Banks do not offer chattel mortgages to farmers as there is no legal framework in place for their use in Ireland, AIB’s head of agriculture Donal Whelton told the Irish Grassland Association conference in Cork last week.
A chattel mortgage is a form of financing from a lending institution. It allows farmers to borrow money using moveable assets, such as livestock, as security on a loan.
The borrower continues to own the assets and can use them in the day-to-day running of the farm. This is a common practice in countries like Australia and New Zealand, but is not something that is practiced in Ireland.

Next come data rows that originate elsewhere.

Computed values

B2GP-PLYP-D3(BJ)//ωB97X-D3(BJ) gives dissociative electron capture by gaseous TeH(CF3) to give Te(CF3)⁻ and atomic hydrogen (remark: not checked against measurements) a thermodynamic threshold energy at 0 K of 0.08 eV.

DFT (r2SCAN) predicts that an O atom (neighbours Zn at 1.94 Å (which has 4 O), Zn at 1.94 Å (4 O), Zn at 1.99 Å (4 O), In at 2.35 Å (6 O); 2.37 Å from the defect) with the most spin in its sphere at interstitial H (charge 0; as H on metal; nearest metals Zn at 1.8 Å, Zn at 2.0 Å, In at 2.2 Å, Zn at 3.1 Å and Zn at 3.1 Å) in non-crystalline In-Zn oxide of metal composition In:Zn = 1:2 (remark: a learned potential made the glass; the structure isn't a minimum in HSE06; this form is never the stable one in HSE06) has a s-projected atomic spin population (PAW sphere) of 0.005 electrons and a np↑ − np↓ within the atomic PAW sphere of 0.173 electrons.

r2SCAN+rVV10 gives Ru single atom on pristine InSe monolayer, free-standing (remark: not checked against measurements; may not be converged; a trap on the path costs more to leave; this method shows no barrier at that structure) a cross-layer diffusion barrier starting at the landing site of -0.15 eV.

rev-vdW-DF2 predicts that an ordered monolayer of the sulfonic acid C18H38O3S (R-SO3H → RSO3* + H*, R = octadecyl, H* on a surface anion) on bare (001) surface of the monoclinic polymorph of WO3 (3.69 molecules per nm², 2 per cell) (remark: this kind of calculation missed its lab check; such tilts were far too large) has a mean tilt angle θ of the tails relative to the surface normal of 48 °.

optB88-vdW//r2SCAN+rVV10 predicts that an inhibitor layer of (dimethylamino)dimethyl(3,3,3-trifluoropropyl)silane (bound by SiMe2(C2H4CF3)(NMe2) + H* → SiC5H10F3* + C2H7N) on amorphous SiO2 surface with an OH density of 4.1 nm⁻² (1.45 nm² cell) (remark: r2SCAN+rVV10 missed its lab check on layers' densities and losses; one patch of a glass that a learned potential made; the slab has a lower form) has a differential reaction energy per molecule between coverages of 0 and 0.7 nm⁻² of -1.36 eV, a differential reaction energy per molecule between coverages of 0.7 and 1.4 nm⁻² of -1.32 eV, a differential reaction energy per molecule between coverages of 1.4 and 2.1 nm⁻² of -1.20 eV and a differential reaction energy per molecule between coverages of 2.1 and 2.8 nm⁻² of -0.77 eV.

ωB97M-V//ωB97X-D3(BJ) gives the gas-phase dissociative electron attachment e⁻ + In(OMe)3 → In(OMe)2 + OCH3⁻ (remark: not checked against measurements) a thermodynamic threshold energy at 0 K of 1.33 eV.

In the lab, TaSi2 (P6222) shows a work function of 4.71 eV (298 K). optB88-vdW//rev-vdW-DF2 predicts that the (10-10) surface plane of hexagonal tantalum disilicide (TaSi2) (space group No. 181) (outer planes as cut: Si2/Si/Ta2/Si at depths of 0.0/0.7/1.4/2.2 Å) (remark: not checked against measurements) has an electron work function of 4.64 eV.

rev-vdW-DF2 predicts that substitutional defect Hf_S in an unsupported 2H-MoS2 sheet one monolayer thick (remark: such values missed their lab check) has a transition level ε(0/+1) measured from the VBM of 0.13 eV, a donor ionization energy (0/+1) of 1.60 eV and a Fermi-level position of the +1/0 charge-state transition, with the vacuum level as zero of -6.03 eV.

Calculated properties

Pd<sub>5</sub>AuIn<sub>6</sub>(001) surface (No. 10), 7.0 Å film | PBEsol (remark: doubtful) | electronic density of states near the Fermi level (within about 0.2 eV) 0.522 states/eV per atom
MgAg<sub>3</sub>Ga<sub>3</sub>(10-11) surface (No. 166), 12.6 Å film | HSE06 (remark: doubtful) | electronic density of states near the Fermi level (within about 0.2 eV) 0.234 states/eV per atom
TiTaSn(001) surface (No. 139), 21.9 Å film | TASK | electronic density of states near the Fermi level (within about 0.2 eV) 0.467 states/eV per atom
TiNbAl (No. 194) | PBEsol | electronic density of states near the Fermi level (within about 0.2 eV) 0.453 states/eV per atom | Voigt–Reuss–Hill shear modulus 81.40 GPa | VRH Young's modulus 206.3 GPa | elastic constant C<sub>11</sub> 267.8 GPa | elastic constant C<sub>12</sub> 110.0 GPa | elastic constant C<sub>13</sub> 63.96 GPa
Ti<sub>4</sub>MoN<sub>4</sub>(101) surface (No. 87), 10.7 Å film | HISS | electronic density of states near the Fermi level (within about 0.2 eV) 0.320 states/eV per atom
FrNa<sub>2</sub>Bi(100) surface (No. 59), 8.2 Å film | r2SCAN+D3(BJ)-ATM+SOC | electronic density of states near the Fermi level (within about 0.2 eV) 0.425 states/eV per atom
MoPd<sub>2</sub>Au<sub>2</sub> (No. 164) | r2SCAN+SOC | electronic density of states near the Fermi level (within about 0.2 eV) 0.732 states/eV per atom
WPt<sub>2</sub>, slab model of the (010) surface, about 8 Å thick | MS0 | electronic density of states near the Fermi level (within about 0.2 eV) 0.862 states/eV per atom
V2WSi6 (C222), (001) surface, 12.7 Å film | optB86b-vdW | electronic density of states near the Fermi level (within about 0.2 eV) 0.618 states/eV per atom | near-E<sub>F</sub> spin polarization -12.41 % | maximum spin magnetic moment on a single atom 0.840 Bohr magnetons
Sc<sub>5</sub>Co<sub>4</sub>Pd(101) surface (No. 123), 9.1 Å film | BEEF-vdW | electronic density of states near the Fermi level (within about 0.2 eV) 0.851 states/eV per atom
La<sub>2</sub>InGe(010) surface (No. 38), 13.9 Å film | HSE06 | electronic density of states near the Fermi level (within about 0.2 eV) 0.783 states/eV per atom
La<sub>2</sub>AlSi(110) surface (No. 11), 10.0 Å film | TM | electronic density of states near the Fermi level (within about 0.2 eV) 0.726 states/eV per atom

Simulation summary

| Compound | Space group | System | Theory | Remark | Direct non-radiative multiphonon capture cross-section for holes at room temperature, defect initially in charge state -1 [cm²] |
|---|---|---|---|---|---|
| monoclinic HfO2 | P21/c | Rh on Hf's site, net spin 1 μB at charge 0 and 0 μB at charge -1 | r2SCAN + one-dimensional multiphonon theory with HSE06 coupling | the host also self-traps holes; from an extrapolated curve; other routes probably dominate; such values missed their lab check badly, and real capture can be far faster | 6.3e-16 |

Computed values

an O vacancy with added 2 H near the interface of amorphous SiO2 on amorphous InGaZnO4 (model 2), 1.3 Å into the amorphous InGaZnO4 from interface 2 by r²SCAN (remark: one site in one model; a lower structure may be missing; not checked against measurements) -> binding energy of 2 H relative to free atoms (positive = bound), in charge state +2 before and after 5.75 eV, energy released on binding 2 free H atoms, for EF = E_CBM of amorphous InGaZnO4 5.75 eV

La2ScCu3Sb4 (I-42d) by DFT (r2SCAN) => mean atomic volume 22.9 Å3/atom
Co4Sn3Ge3Te6 (R-3) by DFT (r2SCAN) => mean atomic volume 22.4 Å3/atom
ZnIn<sub>4</sub>P<sub>4</sub>Te (R3m, #160) by DFT (r2SCAN) => E<sub>form</sub> -0.34 eV atom⁻¹
Cu<sub>2</sub>HgSiTe<sub>2</sub>S<sub>2</sub> (C2, #5) by strained cells' levels (r²SCAN, without spin-orbit coupling) => deformation potential constant for holes 2.4 eV
ZrNb<sub>9</sub> (P4/m, #83) by DFT (r2SCAN) => bulk modulus B 158 GPa
Al<sub>4</sub>As<sub>2</sub>S<sub>3</sub> (C2, #5) by DFT (r2SCAN) => elastic shear modulus 32 GPa, tensile modulus 79 GPa
CuCdAlTe<sub>3</sub> (Cm, #8) by hybrid DFT (HSE06) => min[E<sub>CB2</sub>(k) − E<sub>CB1</sub>(k)] for k near the CBM (HSE06, up to 5 eV) 0.83 eV
TaNb5Sn2 (P42/mcm) by DFT (r2SCAN) => E<sub>form</sub> -0.21 eV atom⁻¹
## M-phase (P21/c) ZrO$_2$ (110) film with 8 layers of metal ions and vacuum on both sides, with 3 HCl taken up on each face per 39 Å² cell
r²SCAN on r²SCAN+rVV10 geometries results
remark: not checked against measurements
γ$_{surf}$ (mean of both faces, relative to the crystal and free HCl at 0 K): -0.26 J/m²
formation energy relative to monoclinic P21/c bulk and gas-phase HCl at 0 K: -79.0 meV per cation
[E(slab + n HCl) − E(bare slab) − n E(HCl)]/n: -1.407 eV

## a free-standing (111) film of 5 cation layers cut from polar orthorhombic (Pca21) HfO2, polar axis c, 1×2 cell, with 1 × (O²⁻ added on the positive face and O²⁻ taken off on the negative face) per 90 Å² cell
r²SCAN on r²SCAN+rVV10 geometries results
remark: not checked against measurements
γ$_{surf}$ (mean of both faces): 1.44 J/m²
ΔE vs. bulk monoclinic (P21/c): 465.0 meV per cation
relative energy of the parent bulk polymorph, referenced to bulk monoclinic P21/c: 61.7 meV per cation
reaction energy per pair of charges placed on the surfaces, relative to the clean slab (negative if favourable): -0.707 eV
ΔE$_{vac}$ (P+ surface minus P− surface): 0.25 eV

## a free-standing (001) film of 6 cation layers cut from tetragonal (P42/nmc) Hf0.5Zr0.5O2, indexed on a 3.6 × 3.6 × 5.2 Å cell, Hf and Zr in alternate planes, with 2 HCl taken up on each face per 26 Å² cell
one-shot HSE06 on r²SCAN+rVV10 orbitals and geometries results
remark: not checked against measurements
γ$_{surf}$ (mean of both faces, relative to the crystal and free HCl at 0 K): -0.08 J/m²
formation energy relative to monoclinic P21/c bulk and gas-phase HCl at 0 K: 105.3 meV per cation
relative energy of the parent bulk polymorph, referenced to bulk monoclinic P21/c: 125.5 meV per cation
[E(slab + n HCl) − E(bare slab) − n E(HCl)]/n: -1.099 eV

## freestanding anatase (I41/amd) TiO$_2$ (112) slab with 6 cation layers, in-plane lattice relaxed, with areas as cut, bare
r²SCAN on r²SCAN+rVV10 geometries results
remark: not checked against measurements
γ$_{surf}$ (mean of both faces): 0.98 J/m²
abs. face-to-face vacuum-level offset: 0.00 eV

Calculated properties

1. Sr4Hf3O10 (space group I4/mmm): HSE06 bulk modulus calculated with the HSE06 hybrid functional 152.1 GPa, shear modulus (HSE06) 91 GPa, E (HSE06) 227 GPa
2. monoclinic Cu$_{2}$CdSnTe$_{3}$S (space group Cm, no. 8): HSE06+D3 bulk modulus calculated with the HSE06 hybrid functional 59 GPa, shear modulus (HSE06) 22 GPa, E (HSE06) 58 GPa, Debye velocity 2.123 km s⁻¹, lowest shear modulus over all planes and directions 12.8 GPa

First-principles data

* Pd12AuSn3 (No. 123): SOGGA density of states within about 0.4 eV of the Fermi level 0.726 states/eV per atom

DFT results

Crystal; Space group; System; Method; Remark; Result
CaMgSn2P4O16; C2/m; -; MACE-MPA-0 (machine-learned potential); -; bulk modulus B 67 GPa
D019 SnTi3; P6_3/mmc; -; r²SCAN-L; doubtful: it includes the strain energy of another functional's geometry; ΔH_f -0.28 eV/atom
cubic BiAuTe(001); P2_13; 6.9 Å film; r2SCAN; -; E_surf 0.22 J m⁻²
TiPd8; I4/mmm; (001) surface, 5.8 Å film; MEAM (force field); -; E_surf 2.03 J m⁻²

{"formula": "H_i in a-In-Ga-Zn-O (In:Ga:Zn = 2:1:1)", "case": "sample #2 (171 atoms), Fermi level at the CBM, relative to ½H2", "xc": "DFT-r2SCAN", "remark": "a learned potential made the glass; not checked against measurements", "E_form (q = +1, most stable site) [eV]": -1.29, "E_form at the most stable site (q = -1, hydride only for q = -1) [eV]": 0.84, "formation energy of a hydroxyl with two nearby trapped electrons at the most stable site in charge state -1 [eV]": 0.03}
{"formula": "gaseous Ti(nPr)(OMe)3", "xc": "PBE0-D3(BJ)", "molecular dipole moment [D]": 1.79, "energy of the highest-lying occupied molecular orbital [eV]": -6.71, "calculated HOMO-LUMO energy gap [eV]": 6.23, "zero-point energy (ZPE) [kJ/mol]": 570.6, "absolute entropy at 298 K (standard state) [J/(mol K)]": 557, "harmonic ν̃ of the most intense IR band [cm⁻¹]": 1205}
{"formula": "amorphous In-Ga-Zn oxide (In:Ga:Zn = 3:2:1)", "case": "O atom (bonded to 1 In, 1 Ga and 1 Zn; 3.90 Å from the defect) at an O vacancy holding one H (charge +1; as H on metal; the missing O was bonded to 2 In and 2 Ga; nearest metals Ga at 2.1 Å, In at 2.2 Å, In at 2.2 Å, Ga at 2.4 Å and In at 3.5 Å)", "xc": "DFT-r2SCAN", "remark": "not checked against measurements; a learned potential made the glass; without the cell's charged background, about 0.2 eV higher per unit of positive charge; with the core hole its sign may differ", "initial-state O 1s core-level shift (CLS) from the mean O binding energy in the defect-free film [eV]": -0.60, "O 1s binding energy shift without final-state effects, relative to the same atom in the absence of the defect [eV]": 0.05}
{"formula": "clean Si(001)-(2×1)", "case": "reaction AsH3(g) → AsH2* + H* (dissociative adsorption; AsH2 goes to the Si atom and H to the Ge atom) at neighbouring atoms of two dimers in one row (bare Si and bare Ge), A = 2.36 nm² per surface cell", "xc": "r2SCAN+rVV10", "ΔZPE‡ (transition state minus adsorbed state) [eV]": -0.10, "ZPE correction to the transition state energy, referenced to the separated reactants [eV]": -0.02, "ZPE correction to the adsorption energy of the unreacted adsorbed state [eV]": 0.08}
Computed values

[DFT (PBEsol)] Fe-Ag-Pt-Ni compound Fe5AgPt3Ni in Pmm2, no. 25: ΔH_f = -0.04 eV atom⁻¹
[MS-PBEl] Bi2Sb2AsP3 in Cm, no. 8 (remark: doubtful: it includes the strain energy of another functional's geometry): ΔH_f = 0.12 eV atom⁻¹
[HSE06 hybrid DFT] TiSbTe in Immm, no. 71 (remark: doubtful: it includes the strain energy of another functional's geometry): ΔH_f = -0.61 eV atom⁻¹
[PET-MAD-S 1.6 (machine-learned potential)] scandium platinum copper germanide (Sc3Pt3CuGe2) in P-62m, no. 189: ΔH_f = -1.07 eV atom⁻¹
[DFT (PBEsol)] Fe-Pt-Pd-Ni compound Fe6Pt3PdNi2 in P4/mmm, no. 123: ΔH_f = -0.09 eV atom⁻¹
[BLYP] Mn-Co-Ni compound MnCo2Ni12 in C2/m, no. 12 (remark: doubtful: it includes the strain energy of another functional's geometry): ΔH_f = 0.02 eV atom⁻¹
[DFT-LDA] Nb2Al3Pt3 in Pmmn (remark: doubtful: it includes the strain energy of another functional's geometry): ΔH_f = -0.58 eV atom⁻¹
[HSE06+D3(BJ)] GaSnTe in R-3m (remark: doubtful: it includes the strain energy of another functional's geometry): ΔH_f = -0.18 eV atom⁻¹
[BLYP] indium gallium aluminum antimonide (InGa4AlSb6) in Cm, no. 8 (remark: doubtful: it includes the strain energy of another functional's geometry): ΔH_f = -0.20 eV atom⁻¹
[r2SCAN meta-GGA] ordered Ta0.5Nb0.5N in P-6m2, no. 187: ΔH_f = -1.37 eV atom⁻¹
[r2SCAN+D3(BJ)] nickel vanadium selenide (NiV2Se6) in C2/m, no. 12, 2D sheet, 1-layer: ΔH_f = -0.51 eV atom⁻¹
[r2SCAN meta-GGA] Cr-Co compound CrCo in Pmma, no. 51 (remark: doubtful: a missing or small moment may come from starting with too little spin, or none): ΔH_f = 0.33 eV atom⁻¹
DFT results

## a-InGaZnO₄ (low density, 4.75 g/cc), nearest metal to an H on metal at interstitial H (charge -1)
HSE06 on r2SCAN geometries results
remark: such values missed their lab check; a learned potential made the glass; most sites include a lasting rearrangement of the glass; most sites probably have a lower form
average absolute value of e²qQ/h (C_Q) for ⁶⁷Zn at 7 such sites occupied by zinc: 22.3 MHz
⁶⁷Zn C_Q magnitude (min of 7 Zn sites): 13.2 MHz
greatest magnitude of C_Q = e²qQ/h for ⁶⁷Zn among 7 sites where the species is Zn: 54.4 MHz
⁶⁷Zn C_Q magnitude std. dev. (1σ, 7 Zn sites): 14.5 MHz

Simulation summary

[GGA-PBE] HfZrSSe₃ in P3m1, #156, neutral Se antisite on the S site (SeS), 24-atom supercell at +0.75% equibiaxial strain parallel to (0001), pure elements as reservoirs (remark: doubtful: it includes the strain energy of another functional's geometry): formation energy = 0.43 eV
[GGA-PBEsol] ordered AlP₀.₇₅As₀.₂₅ in R3m, #160: bulk modulus = 83 GPa
[rVV10] ordered Ga₀.₄Al₀.₆As in Cm, #8, substitutional Si on the Ga site (SiGa) (site 2 of 2), 1 of 6 replaced (remark: doubtful: it includes the strain energy of another functional's geometry): substitution energy = 1.42 eV
[GGA-PBEsol] GaAl₃As₂SbP in Pm, #6: volume = 23.6 Å³ per atom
Computed values

Calculations on the (100) facet of tetragonal W8Cr (space group I4/mmm) (9.4 Å thick) with DFT-HSE06 yield a density of states within about 0.2 eV of the Fermi level of 0.549 states/eV per atom.

Calculations on a (11-20)-oriented film of ruthenium monoboride (approximately 7 Å thick, with Fe on the outermost Ru sites) with DFT-HSE06 yield a density of states within about 0.2 eV of the Fermi level of 0.109 states/eV per atom, a spin polarisation near the Fermi level of -1.83 % and a largest spin moment on one atom of 2.256 μB.

With DFT-HSE06, we obtain for the (001) facet of monoclinic Ca3IrSn3 (space group C2/m) (14.3 Å thick) a density of states within about 0.2 eV of the Fermi level of 0.471 states/eV per atom.

Calculations on a (100)-oriented film of Au2Cu8Ge (slab thickness of about 13 Å, surface indexed in the ordered cell) with DFT (LDA) yield a density of states within about 0.2 eV of the Fermi level of 0.333 states/eV per atom.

First-principles data

Hf3ZrO8 (I-42m) / DFT (r2SCAN) / cohesive energy E_c including the spin-orbit interaction: 7.60 eV atom⁻¹
Ta9VO25 (I-4) / DFT (r2SCAN) / cohesive energy E_c including the spin-orbit interaction: 7.14 eV atom⁻¹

First-principles data

Q: What does a mean-field microkinetic model on rev-vdW-DF2 (worse than guessing on published processes) give for thermal ALD of Ir on Ir(211) from Ir(CH2CHCHCH2)Cp, then N2H4 (doses: 10 Pa for 2 s then 100 Pa for 10 s, with 5 s purges) (remark: this model missed its lab check; every site acts as a step edge in the model; the precursor already loosens a ligand as it lands; the model has no sink for the precursor's carbon, so any that stays limits growth; no growth of Ir, with solid C favoured; that may be false, as this functional puts deposition too far uphill; may be a numerical spike; a gap in growth may be false, as a full layer can jam in the model)?
A: The net GPC (Ir, 300 °C) is 0.048 atoms/nm².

“It’s a question that’s often asked, why don’t Irish banks offer chattel mortgages?” Whelton said.
Framework
“Well, it’s a very easy answer, currently there is no legal framework in this country that allows livestock to be taken as security.
“What we would need for that to change is for the relevant stakeholders such as the Department of Agriculture, farming organisations, ICBF, Teagasc and the banks to get together and put a framework in place that’s road tested,” Whelton said.
Chattel mortgages would benefit young farmers in particular, who have no land assets to offer as security. Putting a framework in place could break down some of the barriers to entry that exist for young people.
Frameworks like this are very possible and do exist in other sectors in Ireland, according to Whelton.
“It would be very similar to what’s going on at the moment with the carbon farming framework that the Department is currently developing to reward farmers for sequestration and biodiversity improvements,” he said.
Commenting on current debt levels in Irish agriculture, the AIB representative said that overall debt for on-farm investment is sitting at €2.8 billion, which is a 50% reduction on where debt levels were 15 years ago.
When compared with our competitors, the EU average is twice this level of debt per cow, he said.